**Exercise prompt:**
All that is wanted is how many lines in the records below include the string "barium".
______________________________
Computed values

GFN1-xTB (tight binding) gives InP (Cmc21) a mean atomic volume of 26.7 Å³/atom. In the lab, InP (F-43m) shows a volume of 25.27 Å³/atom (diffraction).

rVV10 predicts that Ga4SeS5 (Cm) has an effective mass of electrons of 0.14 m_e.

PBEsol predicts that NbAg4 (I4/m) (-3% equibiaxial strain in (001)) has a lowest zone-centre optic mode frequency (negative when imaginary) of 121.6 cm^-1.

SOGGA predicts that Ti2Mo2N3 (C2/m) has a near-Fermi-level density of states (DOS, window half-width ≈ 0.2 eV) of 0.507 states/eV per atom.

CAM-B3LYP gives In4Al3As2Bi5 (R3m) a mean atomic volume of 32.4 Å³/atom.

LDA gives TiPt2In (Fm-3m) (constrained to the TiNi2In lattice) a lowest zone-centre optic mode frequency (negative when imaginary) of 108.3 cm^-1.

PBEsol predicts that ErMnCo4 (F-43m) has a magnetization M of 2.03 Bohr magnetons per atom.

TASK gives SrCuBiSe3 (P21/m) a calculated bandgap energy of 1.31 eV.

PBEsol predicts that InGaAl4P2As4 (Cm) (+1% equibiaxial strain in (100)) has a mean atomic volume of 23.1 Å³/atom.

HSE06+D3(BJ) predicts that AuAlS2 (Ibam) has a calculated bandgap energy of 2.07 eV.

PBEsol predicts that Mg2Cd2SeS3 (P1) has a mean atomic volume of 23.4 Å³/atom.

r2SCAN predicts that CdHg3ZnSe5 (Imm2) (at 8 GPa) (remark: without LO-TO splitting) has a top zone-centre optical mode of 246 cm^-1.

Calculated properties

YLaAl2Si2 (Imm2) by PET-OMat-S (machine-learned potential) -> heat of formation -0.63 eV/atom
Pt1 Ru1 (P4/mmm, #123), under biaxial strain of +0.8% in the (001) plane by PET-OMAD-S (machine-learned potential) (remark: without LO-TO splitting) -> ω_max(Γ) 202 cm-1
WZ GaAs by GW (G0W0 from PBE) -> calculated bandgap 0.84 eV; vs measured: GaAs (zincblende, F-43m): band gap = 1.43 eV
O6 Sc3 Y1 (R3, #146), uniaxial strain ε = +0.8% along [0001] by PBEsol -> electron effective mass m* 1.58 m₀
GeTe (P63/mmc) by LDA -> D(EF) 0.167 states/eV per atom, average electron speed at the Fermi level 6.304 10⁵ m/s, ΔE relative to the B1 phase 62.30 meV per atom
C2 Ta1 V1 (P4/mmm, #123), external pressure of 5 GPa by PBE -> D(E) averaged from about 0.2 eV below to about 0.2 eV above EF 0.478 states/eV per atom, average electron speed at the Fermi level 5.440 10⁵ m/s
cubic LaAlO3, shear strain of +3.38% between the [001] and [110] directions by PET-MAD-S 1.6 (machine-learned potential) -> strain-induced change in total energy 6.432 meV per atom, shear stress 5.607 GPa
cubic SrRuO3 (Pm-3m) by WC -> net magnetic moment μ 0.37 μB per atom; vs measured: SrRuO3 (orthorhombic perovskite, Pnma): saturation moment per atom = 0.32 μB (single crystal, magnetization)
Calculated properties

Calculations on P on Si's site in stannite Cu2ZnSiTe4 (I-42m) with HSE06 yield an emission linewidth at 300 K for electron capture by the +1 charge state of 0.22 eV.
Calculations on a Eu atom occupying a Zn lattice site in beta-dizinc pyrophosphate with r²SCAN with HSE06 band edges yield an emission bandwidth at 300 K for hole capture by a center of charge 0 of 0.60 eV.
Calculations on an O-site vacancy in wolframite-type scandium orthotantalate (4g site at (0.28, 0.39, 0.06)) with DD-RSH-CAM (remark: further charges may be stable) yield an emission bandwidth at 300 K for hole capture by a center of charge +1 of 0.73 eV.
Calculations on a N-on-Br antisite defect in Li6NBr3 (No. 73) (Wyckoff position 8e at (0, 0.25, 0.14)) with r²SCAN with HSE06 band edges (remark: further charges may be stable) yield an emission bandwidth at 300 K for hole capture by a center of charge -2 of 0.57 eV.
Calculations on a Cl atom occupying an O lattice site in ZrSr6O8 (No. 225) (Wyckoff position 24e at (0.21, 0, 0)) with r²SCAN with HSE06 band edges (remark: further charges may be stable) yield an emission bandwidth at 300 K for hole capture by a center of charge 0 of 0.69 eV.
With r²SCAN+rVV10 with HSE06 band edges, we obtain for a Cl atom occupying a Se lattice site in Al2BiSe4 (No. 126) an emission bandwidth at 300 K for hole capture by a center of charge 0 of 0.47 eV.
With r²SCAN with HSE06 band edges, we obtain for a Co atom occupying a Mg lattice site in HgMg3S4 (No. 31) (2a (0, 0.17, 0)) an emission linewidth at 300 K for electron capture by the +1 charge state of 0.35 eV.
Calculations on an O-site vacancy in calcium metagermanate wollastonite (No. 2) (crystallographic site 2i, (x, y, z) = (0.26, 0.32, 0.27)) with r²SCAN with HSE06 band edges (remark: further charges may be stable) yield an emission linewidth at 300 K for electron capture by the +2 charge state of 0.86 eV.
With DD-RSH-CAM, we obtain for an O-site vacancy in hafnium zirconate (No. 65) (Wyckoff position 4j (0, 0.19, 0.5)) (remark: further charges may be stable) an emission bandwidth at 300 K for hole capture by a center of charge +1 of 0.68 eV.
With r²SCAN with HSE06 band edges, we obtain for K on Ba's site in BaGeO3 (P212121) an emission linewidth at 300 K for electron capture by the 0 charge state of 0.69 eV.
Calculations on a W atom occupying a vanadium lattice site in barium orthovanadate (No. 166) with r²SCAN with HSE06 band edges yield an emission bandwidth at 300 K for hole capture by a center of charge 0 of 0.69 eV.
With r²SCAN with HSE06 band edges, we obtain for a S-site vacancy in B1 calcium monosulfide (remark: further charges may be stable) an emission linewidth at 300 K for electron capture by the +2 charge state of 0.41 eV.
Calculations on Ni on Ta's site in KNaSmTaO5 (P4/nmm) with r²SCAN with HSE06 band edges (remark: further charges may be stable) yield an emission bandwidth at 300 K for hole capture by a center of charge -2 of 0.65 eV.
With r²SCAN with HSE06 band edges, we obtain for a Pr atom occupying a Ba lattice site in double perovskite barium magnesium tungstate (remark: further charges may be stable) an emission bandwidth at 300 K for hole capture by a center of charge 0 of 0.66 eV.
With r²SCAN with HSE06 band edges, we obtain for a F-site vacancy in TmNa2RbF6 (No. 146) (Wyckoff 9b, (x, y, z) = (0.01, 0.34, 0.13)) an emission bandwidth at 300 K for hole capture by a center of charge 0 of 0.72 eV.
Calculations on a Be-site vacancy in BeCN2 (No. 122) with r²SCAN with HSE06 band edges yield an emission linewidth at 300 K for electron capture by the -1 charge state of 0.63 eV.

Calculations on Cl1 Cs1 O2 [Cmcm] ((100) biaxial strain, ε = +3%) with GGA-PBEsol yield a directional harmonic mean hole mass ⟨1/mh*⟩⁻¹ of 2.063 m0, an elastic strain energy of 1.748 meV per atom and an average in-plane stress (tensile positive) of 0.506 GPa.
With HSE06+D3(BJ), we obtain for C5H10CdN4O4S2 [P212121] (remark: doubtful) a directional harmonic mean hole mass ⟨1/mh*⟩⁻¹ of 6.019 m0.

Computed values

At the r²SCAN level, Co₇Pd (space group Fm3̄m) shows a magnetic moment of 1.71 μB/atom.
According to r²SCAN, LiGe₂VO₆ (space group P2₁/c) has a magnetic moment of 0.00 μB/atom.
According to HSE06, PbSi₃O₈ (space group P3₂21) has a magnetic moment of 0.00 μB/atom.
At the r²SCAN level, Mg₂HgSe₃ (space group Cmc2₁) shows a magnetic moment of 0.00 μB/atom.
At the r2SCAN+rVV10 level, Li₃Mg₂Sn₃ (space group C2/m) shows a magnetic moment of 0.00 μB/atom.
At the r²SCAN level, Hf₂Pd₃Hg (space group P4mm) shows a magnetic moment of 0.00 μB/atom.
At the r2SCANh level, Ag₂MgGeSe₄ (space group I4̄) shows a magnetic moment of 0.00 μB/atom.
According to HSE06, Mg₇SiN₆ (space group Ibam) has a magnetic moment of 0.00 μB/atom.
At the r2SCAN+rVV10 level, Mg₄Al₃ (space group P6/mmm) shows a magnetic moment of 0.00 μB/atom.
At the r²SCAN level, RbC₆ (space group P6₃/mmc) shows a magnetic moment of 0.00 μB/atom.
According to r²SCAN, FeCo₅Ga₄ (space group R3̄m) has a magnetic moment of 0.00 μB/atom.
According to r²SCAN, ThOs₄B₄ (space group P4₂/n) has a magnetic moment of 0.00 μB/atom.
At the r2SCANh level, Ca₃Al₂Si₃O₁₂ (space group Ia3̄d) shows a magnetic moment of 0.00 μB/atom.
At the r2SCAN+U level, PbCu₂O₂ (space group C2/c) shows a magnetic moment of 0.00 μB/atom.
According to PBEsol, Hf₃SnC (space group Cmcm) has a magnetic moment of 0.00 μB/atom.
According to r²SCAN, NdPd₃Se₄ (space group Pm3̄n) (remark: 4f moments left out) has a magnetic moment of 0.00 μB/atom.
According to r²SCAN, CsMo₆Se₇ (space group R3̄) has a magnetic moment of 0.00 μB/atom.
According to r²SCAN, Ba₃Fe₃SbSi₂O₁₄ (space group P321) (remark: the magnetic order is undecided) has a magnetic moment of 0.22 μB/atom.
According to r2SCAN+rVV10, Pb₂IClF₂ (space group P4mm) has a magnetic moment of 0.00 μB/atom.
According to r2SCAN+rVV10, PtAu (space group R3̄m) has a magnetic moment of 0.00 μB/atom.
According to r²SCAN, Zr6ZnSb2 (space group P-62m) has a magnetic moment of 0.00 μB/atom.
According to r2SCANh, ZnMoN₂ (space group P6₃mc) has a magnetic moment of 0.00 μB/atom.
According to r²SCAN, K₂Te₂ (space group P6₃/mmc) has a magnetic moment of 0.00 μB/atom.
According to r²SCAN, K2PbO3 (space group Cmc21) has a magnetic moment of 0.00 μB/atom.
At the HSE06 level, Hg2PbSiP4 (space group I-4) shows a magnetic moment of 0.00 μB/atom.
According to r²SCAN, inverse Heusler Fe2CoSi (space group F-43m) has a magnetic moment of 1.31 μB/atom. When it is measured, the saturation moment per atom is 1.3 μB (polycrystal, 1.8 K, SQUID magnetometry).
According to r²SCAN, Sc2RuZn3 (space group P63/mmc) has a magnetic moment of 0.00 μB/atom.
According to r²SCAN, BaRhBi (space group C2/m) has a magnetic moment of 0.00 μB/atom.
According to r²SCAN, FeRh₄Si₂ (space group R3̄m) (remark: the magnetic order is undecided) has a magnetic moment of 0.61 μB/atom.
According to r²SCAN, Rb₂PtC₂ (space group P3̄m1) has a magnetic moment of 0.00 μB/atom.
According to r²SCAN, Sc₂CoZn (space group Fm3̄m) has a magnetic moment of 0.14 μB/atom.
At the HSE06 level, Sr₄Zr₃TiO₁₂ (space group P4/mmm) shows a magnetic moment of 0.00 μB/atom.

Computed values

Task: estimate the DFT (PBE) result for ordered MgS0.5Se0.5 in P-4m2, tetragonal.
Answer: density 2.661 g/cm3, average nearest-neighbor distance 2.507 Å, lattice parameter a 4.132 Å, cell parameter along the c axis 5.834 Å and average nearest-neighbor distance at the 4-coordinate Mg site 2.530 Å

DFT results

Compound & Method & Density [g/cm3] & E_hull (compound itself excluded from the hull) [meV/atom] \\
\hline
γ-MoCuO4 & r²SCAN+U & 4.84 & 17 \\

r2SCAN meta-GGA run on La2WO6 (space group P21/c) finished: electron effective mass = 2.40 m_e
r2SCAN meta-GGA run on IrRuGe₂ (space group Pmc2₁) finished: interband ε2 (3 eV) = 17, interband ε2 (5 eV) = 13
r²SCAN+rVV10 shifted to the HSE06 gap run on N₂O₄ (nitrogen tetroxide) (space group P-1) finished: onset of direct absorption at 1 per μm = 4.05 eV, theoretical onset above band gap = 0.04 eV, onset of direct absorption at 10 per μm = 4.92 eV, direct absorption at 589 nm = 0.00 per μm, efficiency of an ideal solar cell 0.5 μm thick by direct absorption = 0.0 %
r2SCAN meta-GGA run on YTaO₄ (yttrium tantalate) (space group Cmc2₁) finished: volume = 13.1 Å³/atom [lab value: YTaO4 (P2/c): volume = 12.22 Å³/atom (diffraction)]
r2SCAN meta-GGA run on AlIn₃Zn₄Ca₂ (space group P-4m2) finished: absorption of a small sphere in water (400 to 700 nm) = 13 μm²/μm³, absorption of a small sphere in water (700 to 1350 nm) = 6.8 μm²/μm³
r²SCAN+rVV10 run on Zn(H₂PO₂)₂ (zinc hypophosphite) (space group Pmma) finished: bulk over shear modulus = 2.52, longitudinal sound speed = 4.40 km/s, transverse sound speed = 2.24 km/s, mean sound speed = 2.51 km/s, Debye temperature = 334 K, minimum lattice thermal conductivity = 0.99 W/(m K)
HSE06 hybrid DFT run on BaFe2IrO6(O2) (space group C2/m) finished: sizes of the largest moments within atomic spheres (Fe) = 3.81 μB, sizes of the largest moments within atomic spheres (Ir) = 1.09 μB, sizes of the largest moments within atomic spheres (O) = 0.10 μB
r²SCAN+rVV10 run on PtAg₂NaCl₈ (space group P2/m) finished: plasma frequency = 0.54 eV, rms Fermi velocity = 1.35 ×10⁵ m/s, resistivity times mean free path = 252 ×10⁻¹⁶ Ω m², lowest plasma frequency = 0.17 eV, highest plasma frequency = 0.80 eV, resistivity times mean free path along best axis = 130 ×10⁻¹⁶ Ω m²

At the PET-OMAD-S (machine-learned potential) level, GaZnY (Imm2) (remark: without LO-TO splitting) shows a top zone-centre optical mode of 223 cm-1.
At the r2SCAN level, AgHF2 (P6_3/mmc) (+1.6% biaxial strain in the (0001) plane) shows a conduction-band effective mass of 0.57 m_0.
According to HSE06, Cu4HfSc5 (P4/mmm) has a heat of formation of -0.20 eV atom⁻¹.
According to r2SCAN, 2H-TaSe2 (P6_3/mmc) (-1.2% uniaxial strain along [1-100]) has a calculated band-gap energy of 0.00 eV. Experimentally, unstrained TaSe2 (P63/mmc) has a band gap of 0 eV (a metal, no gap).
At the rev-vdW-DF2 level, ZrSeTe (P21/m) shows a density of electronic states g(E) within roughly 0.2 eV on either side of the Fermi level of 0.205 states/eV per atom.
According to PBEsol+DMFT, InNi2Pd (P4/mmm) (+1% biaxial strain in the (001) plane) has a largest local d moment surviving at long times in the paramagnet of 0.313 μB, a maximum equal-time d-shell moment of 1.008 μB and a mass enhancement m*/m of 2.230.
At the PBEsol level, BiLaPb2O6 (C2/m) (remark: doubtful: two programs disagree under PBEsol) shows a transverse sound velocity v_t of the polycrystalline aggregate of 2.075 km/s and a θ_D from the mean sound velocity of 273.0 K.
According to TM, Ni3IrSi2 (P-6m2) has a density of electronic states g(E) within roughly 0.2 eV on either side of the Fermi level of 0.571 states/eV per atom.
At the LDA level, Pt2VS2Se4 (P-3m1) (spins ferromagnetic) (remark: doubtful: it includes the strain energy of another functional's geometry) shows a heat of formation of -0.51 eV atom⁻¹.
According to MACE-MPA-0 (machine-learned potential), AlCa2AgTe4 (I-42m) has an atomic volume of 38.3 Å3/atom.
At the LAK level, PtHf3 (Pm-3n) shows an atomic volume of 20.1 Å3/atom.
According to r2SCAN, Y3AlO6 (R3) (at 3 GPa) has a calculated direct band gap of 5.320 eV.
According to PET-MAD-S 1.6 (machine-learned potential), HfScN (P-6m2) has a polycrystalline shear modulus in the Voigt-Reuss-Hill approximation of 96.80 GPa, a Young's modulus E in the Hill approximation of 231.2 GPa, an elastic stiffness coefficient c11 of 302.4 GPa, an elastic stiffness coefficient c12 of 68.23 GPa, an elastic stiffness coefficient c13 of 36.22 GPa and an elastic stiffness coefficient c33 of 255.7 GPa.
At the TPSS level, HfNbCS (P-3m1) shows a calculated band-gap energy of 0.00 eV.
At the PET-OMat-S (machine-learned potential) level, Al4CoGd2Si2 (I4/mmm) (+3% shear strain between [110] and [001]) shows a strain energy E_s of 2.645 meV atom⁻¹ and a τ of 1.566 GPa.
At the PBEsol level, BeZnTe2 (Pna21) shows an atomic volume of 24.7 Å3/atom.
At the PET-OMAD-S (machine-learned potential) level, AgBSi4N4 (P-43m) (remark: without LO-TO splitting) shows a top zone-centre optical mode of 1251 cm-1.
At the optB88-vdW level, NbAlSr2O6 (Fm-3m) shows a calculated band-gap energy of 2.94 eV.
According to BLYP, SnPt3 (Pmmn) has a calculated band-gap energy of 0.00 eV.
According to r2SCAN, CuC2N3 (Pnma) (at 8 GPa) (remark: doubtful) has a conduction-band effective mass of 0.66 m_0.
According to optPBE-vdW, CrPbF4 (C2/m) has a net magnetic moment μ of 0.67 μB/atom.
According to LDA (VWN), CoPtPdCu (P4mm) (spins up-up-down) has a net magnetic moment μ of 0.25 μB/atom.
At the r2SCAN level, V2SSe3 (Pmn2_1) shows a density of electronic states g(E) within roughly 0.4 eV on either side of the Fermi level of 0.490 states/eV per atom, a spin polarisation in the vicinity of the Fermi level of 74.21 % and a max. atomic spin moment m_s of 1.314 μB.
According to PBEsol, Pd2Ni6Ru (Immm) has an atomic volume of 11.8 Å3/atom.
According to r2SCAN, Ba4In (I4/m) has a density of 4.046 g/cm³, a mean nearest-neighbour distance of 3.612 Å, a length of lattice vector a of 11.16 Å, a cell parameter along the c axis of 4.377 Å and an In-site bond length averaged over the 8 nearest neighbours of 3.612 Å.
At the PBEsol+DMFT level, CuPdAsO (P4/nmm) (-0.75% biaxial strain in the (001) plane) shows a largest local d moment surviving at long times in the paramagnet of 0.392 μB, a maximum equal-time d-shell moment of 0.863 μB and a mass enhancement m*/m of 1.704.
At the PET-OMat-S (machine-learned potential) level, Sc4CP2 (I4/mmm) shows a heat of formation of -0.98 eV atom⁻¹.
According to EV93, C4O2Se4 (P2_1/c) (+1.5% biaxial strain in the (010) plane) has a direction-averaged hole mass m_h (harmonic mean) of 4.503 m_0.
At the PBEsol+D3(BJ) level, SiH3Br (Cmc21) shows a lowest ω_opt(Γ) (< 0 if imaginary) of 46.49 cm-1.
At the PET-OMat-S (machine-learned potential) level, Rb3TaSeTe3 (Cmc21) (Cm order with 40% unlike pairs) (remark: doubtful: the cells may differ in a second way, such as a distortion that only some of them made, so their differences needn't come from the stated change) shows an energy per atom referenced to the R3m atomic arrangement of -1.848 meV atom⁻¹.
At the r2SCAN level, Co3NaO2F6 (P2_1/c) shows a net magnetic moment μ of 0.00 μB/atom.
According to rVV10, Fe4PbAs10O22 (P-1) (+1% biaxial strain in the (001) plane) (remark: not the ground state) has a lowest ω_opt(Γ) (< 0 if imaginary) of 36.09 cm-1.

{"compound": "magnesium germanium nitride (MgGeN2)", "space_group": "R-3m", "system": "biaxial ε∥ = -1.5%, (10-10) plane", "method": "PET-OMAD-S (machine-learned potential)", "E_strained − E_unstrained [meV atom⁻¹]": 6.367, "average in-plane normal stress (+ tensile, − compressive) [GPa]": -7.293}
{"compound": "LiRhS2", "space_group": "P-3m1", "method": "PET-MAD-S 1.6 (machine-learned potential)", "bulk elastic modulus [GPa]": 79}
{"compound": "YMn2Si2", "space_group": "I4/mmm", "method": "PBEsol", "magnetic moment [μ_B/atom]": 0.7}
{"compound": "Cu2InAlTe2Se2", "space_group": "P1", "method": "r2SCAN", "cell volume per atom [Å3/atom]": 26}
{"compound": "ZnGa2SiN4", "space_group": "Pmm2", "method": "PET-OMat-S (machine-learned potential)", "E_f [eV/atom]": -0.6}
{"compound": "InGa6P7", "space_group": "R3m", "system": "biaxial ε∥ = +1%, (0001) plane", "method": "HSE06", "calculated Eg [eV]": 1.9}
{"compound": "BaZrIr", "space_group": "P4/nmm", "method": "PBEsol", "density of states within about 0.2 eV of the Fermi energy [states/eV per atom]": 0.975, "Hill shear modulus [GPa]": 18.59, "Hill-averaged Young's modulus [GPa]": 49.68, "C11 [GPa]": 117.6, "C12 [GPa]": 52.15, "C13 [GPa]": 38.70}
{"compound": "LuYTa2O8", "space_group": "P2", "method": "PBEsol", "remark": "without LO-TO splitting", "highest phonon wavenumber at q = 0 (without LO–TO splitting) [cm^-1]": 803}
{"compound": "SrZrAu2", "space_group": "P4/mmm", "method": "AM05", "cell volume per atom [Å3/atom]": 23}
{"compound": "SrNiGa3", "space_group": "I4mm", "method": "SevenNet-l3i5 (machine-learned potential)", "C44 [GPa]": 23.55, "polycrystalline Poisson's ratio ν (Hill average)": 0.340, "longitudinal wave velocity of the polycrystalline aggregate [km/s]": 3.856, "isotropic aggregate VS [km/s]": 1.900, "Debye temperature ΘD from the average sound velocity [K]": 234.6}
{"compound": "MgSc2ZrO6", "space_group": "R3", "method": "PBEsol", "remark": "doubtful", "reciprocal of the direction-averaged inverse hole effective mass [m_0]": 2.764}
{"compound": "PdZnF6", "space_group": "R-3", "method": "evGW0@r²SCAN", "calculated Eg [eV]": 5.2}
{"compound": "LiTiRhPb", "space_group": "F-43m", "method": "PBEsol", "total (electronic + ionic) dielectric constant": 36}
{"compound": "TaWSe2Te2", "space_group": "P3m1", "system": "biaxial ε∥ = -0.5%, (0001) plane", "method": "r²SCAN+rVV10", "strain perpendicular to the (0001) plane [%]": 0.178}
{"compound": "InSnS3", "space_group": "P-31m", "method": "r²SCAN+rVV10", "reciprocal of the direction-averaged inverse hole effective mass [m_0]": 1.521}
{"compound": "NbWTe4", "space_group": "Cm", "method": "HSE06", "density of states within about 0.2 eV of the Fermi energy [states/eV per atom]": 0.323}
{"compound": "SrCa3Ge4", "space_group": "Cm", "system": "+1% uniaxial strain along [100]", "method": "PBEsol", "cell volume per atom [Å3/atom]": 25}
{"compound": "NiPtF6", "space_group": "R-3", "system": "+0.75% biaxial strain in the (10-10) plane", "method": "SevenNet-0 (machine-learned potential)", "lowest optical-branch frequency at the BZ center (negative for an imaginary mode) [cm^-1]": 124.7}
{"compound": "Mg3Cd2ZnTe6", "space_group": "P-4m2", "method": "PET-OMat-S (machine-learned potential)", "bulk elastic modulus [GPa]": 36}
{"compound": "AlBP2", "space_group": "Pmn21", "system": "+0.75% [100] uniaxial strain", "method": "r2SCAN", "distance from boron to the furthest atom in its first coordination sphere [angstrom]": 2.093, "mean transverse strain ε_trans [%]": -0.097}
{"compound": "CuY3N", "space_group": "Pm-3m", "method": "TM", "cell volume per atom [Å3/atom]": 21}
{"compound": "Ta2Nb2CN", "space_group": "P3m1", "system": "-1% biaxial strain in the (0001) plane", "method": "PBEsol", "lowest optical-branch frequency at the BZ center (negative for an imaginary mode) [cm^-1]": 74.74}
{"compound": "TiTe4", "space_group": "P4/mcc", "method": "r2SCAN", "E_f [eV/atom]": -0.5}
______________________________
**Written answer:**
2